• GIVEN PASSAGE:
____________________
/fair-analytics

📊 An analytics server that doesn't undermine user's privacy

Primary LanguageJavaScriptMIT LicenseMIT

Fair Analytics

An analytics server that doesn't undermine user's privacy

Travis Code Coverage David npm npm JavaScript Style Guide MIT License

Motivations?

Google Analytics is the de-facto standard in the web and mobile analytics service world.

  • It's easy to setup and start tracking users behaviors
  • It provides advanced reporting features.

But it has several serious privacy implications:

  • Most of the time personal data is collected without the explicit consent of the user, hence it undermines user's privacy
  • It's closed-source
  • It does not embrace transparency at all
  • Users cannot access tracked data because data ownership is granted only to the website/app owner (and sadly to Google)
  • It targets specific users and data collected is not anonymous

Inspired by an interesting article from @staltz, and from the awesome work done by the micro-analytics team, I decided to start working on a Google Analytics alternative.

What is Fair Analytics

Fair Analytics is an open, transparent, distributed and fair Google Analytics alternative.

Key features

  • Fair - It's meant to provide lightweight and anonymous analytics about traffic and usage, not to track behaviors nor geographical locations of users
  • Distributed - Raw traffic data is written in an append-only, secure, and distributed log. It uses hypercore under the hood
  • Transparent - Raw traffic data is accessible to anyone. This makes it auditable and gives back its ownership to the crowd
  • Easy - It's easy to setup
  • Flexible - Even though Fair Analytics only stores raw data, it's pretty easy to listen to incoming events, enabling the user to manipulate/aggregate raw data in order to provide graphs or charts. Get fancy if you want to.
____________________
• EXERCISE INSTRUCTIONS: Using the Fair Analytics page, explain why users cannot access the data that Google Analytics tracks. Keep it to one or two sentences.

• INFORMATION SUPPLIED:
____________________
Simulation summary

Task: estimate the r2SCAN+rVV10 result for Ti3SnO8 (P2).
Answer: shear modulus 93 GPa and Young's modulus 246 GPa

Task: estimate the r2SCAN, from the optical spectrum result for Ca2CuGe2 (C2/m).
Answer: plasma energy of the free electrons 3.30 eV

Task: estimate the DFT (r2SCAN) result for Zr2CdN (P63/mmc).
Answer: bulk modulus 129 GPa

Task: estimate the HSE06+D3 result for CuPt-ordered GaAlAs2 (R3m).
Answer: energy of formation -0.48 eV/atom

Task: estimate the r2SCAN+U result for Ba2CuTeO6 (I4/mmm) (remark: without LO-TO splitting).
Answer: top optical phonon 709 cm-1

Task: estimate the ensemble Monte Carlo (on r2SCAN's valleys corrected by HSE06) result for Zn2SiS4 (I-42m).
Answer: fall of the electrons' velocity between the field of its maximum and twice that field 30 %, maximum drift velocity of electrons 1.42 10⁷ cm/s, field at which electrons reach 90% of their maximum velocity 81 kV/cm, electron mobility along the field by Monte Carlo 230 cm²/(V s), field at the electrons' peak velocity 110 kV/cm and mean energy of electrons at 100 kV/cm 0.152 eV

Q: What does Boltzmann equation in r2SCAN, with Ba's mass set to 28.1 give for BaRh2Si9 (C2/c) (temperature: 300, mass of: Ba, mass: 28.1)?
A: The mean lattice thermal conductivity at 300 K by the Boltzmann equation in r2SCAN, with one element's mass changed is 7.44 W/(m K), the lattice thermal conductivity in its best direction at 300 K by the Boltzmann equation in r2SCAN, with one element's mass changed is 9.28 W/(m K), the lattice thermal conductivity in its worst direction at 300 K by the Boltzmann equation in r2SCAN, with one element's mass changed is 5.15 W/(m K), the ratio of the best direction's lattice thermal conductivity to the worst's at 300 K by the Boltzmann equation in r2SCAN, with one element's mass changed is 1.80, the mean lattice thermal conductivity with one isotope of each element at 300 K by the Boltzmann equation in r2SCAN, with one element's mass changed is 7.47 W/(m K) and the mean width of the phonons, as a share of their frequency, at 300 K by the Boltzmann equation in r2SCAN, with one element's mass changed is 0.81 %.

Task: estimate the rev-vdW-DF2 result for Y3CSe2 (P-3m1).
Answer: net moment 0.00 μB/atom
____________________
• RESPONSE AREA: Users cannot access the tracked data because data ownership is granted only to the website or app owner and to Google.